Activity — According to the forum thread on Go int and bool conversion, what does the function bool2int return when b is true?

Passage provided —
-------
To me your example appears somewhat confusing, int(bool(int())) is the
fishiest part IMO. I assume bool(int()) is just (v^v1 != 0) in
disguise and this is essentially
(v^v1 != 0) & (v^v2 != 0) & (v^v3 != 0)
Am i right?
Go can't & bools, so
func bool2int(b bool) int { // This is what Go compiler can optimize well
if b {
return 1
}
return 0
}
And this leaves us with
bool2int(v^v1 != 0) & bool2int(v^v2 != 0) & bool2int(v^v3 != 0)
Is that correct?
https://godbolt.org/z/jq368G
I don't see branching in relevant parts. v == v1 || v == v2 will of
course branch because || is a condition.
Does that answer your question or maybe I am missing something?
пт, 20 нояб. 2020 г. в 11:27, christoph...@gmail.com
<christophe.mees...@gmail.com>:
>
> Go has a strict type separation between int and bool. For a normal usage this
> is OK. I guess it also ease assembly portability because there is not always
> a machine instruction to do so.
-------
Material supplied —
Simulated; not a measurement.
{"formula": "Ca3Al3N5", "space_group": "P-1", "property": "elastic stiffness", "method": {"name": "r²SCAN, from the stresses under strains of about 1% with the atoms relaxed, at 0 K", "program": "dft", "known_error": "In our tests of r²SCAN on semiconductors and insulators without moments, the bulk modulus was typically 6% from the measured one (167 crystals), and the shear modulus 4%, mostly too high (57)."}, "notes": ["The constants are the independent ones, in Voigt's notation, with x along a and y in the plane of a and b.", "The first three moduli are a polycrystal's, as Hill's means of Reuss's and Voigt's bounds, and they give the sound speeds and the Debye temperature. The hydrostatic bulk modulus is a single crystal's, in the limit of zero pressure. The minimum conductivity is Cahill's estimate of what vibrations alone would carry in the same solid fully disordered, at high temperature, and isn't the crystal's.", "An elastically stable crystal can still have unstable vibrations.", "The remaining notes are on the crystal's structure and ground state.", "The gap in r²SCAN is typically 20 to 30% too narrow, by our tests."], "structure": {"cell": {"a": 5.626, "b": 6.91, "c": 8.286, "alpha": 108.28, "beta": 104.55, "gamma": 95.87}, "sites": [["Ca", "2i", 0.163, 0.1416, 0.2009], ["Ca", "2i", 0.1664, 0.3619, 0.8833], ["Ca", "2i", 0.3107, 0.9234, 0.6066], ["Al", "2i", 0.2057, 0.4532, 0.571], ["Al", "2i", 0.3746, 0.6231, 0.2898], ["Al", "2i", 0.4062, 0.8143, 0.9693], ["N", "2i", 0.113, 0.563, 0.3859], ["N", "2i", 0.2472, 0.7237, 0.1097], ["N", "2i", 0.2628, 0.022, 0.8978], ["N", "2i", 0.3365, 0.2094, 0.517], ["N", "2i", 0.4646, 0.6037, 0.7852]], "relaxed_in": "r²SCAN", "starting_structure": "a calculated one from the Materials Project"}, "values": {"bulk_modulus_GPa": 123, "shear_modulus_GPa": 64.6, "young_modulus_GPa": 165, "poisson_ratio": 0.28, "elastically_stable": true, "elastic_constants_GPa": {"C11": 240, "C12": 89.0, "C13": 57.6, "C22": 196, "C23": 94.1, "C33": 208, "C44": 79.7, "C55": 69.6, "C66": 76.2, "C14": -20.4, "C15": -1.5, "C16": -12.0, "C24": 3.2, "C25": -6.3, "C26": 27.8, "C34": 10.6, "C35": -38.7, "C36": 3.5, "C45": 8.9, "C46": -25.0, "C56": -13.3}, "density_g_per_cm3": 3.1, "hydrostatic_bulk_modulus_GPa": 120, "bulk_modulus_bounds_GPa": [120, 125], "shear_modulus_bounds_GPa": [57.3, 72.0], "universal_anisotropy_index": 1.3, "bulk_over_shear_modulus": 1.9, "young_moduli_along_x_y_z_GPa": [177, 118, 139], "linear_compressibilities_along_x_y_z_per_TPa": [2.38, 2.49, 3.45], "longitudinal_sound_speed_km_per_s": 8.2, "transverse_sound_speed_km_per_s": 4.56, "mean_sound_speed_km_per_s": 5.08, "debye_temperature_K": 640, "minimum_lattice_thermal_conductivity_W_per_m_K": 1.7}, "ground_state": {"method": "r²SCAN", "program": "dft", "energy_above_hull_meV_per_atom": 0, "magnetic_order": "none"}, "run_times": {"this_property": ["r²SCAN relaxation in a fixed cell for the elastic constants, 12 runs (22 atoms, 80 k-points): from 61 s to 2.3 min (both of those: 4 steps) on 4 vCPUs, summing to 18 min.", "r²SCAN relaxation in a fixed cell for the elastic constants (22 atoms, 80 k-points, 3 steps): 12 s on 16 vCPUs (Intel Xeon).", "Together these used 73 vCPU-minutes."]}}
-------
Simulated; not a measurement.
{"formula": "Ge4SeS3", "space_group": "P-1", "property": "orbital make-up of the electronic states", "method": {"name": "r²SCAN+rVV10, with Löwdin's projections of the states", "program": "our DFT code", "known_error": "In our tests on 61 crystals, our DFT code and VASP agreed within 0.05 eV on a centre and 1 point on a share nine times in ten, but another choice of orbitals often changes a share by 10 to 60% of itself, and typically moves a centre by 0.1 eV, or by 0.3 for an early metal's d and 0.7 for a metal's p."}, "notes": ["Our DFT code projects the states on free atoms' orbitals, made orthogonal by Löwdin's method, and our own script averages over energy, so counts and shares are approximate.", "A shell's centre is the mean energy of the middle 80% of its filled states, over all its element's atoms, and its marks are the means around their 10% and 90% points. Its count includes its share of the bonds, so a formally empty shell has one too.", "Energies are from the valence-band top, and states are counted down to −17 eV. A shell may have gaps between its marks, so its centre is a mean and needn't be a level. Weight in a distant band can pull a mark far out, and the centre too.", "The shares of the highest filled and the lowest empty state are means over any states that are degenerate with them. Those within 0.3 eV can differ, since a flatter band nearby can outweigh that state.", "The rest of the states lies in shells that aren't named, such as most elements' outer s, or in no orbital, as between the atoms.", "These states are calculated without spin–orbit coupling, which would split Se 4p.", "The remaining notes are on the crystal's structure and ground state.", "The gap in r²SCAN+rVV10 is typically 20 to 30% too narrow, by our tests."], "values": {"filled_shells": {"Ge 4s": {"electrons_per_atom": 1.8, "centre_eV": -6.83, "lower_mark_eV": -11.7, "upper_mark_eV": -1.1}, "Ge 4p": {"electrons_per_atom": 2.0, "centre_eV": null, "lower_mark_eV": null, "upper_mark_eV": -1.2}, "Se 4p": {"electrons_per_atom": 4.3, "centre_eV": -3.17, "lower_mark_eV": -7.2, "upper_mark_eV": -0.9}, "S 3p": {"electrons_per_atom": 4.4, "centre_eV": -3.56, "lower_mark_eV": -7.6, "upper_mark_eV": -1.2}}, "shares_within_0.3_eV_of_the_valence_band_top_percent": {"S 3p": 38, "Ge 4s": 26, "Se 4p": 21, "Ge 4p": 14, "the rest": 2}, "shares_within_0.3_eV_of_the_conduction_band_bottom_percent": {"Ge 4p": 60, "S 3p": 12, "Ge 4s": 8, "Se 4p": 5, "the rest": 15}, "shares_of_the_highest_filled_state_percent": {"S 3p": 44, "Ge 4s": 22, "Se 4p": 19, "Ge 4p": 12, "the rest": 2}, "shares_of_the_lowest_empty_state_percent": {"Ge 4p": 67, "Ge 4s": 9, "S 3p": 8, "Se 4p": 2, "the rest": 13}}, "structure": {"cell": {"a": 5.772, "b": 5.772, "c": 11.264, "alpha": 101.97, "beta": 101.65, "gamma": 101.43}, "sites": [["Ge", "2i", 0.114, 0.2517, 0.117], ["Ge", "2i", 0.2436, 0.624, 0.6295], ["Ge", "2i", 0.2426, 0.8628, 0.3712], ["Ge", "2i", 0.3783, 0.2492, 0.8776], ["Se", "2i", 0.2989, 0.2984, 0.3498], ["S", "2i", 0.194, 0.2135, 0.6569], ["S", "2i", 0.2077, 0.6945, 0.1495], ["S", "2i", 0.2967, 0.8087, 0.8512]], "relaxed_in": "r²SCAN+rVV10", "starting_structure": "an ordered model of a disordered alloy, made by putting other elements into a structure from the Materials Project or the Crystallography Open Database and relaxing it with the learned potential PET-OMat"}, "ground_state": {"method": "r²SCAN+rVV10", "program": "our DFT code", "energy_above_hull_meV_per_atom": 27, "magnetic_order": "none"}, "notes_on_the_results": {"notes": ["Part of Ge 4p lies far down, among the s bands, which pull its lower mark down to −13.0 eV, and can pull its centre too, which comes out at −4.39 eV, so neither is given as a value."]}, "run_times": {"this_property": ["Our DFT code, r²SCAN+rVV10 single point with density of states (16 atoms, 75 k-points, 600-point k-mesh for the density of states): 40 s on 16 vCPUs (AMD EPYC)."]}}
-------
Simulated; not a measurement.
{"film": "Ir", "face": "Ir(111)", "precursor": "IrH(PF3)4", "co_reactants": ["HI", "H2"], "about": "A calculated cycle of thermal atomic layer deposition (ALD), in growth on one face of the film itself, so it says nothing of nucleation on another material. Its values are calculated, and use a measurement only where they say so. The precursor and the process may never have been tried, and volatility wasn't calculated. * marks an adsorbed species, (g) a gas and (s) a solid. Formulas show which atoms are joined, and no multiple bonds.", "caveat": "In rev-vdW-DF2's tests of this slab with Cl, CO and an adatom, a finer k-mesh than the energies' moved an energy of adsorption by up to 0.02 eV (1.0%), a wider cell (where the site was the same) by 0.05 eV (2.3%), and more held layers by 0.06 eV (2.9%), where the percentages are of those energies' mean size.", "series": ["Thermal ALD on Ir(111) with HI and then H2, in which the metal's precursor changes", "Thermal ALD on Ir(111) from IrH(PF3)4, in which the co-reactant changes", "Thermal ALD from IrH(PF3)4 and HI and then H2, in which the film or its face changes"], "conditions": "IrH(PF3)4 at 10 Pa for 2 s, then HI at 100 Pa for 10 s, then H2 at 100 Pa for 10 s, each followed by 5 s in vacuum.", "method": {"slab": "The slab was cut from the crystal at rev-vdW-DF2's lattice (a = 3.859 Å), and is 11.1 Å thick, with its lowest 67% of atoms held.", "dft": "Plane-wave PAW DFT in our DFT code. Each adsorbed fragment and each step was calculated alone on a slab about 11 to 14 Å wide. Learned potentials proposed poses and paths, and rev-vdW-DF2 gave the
-------
Exercise result — It returns 1.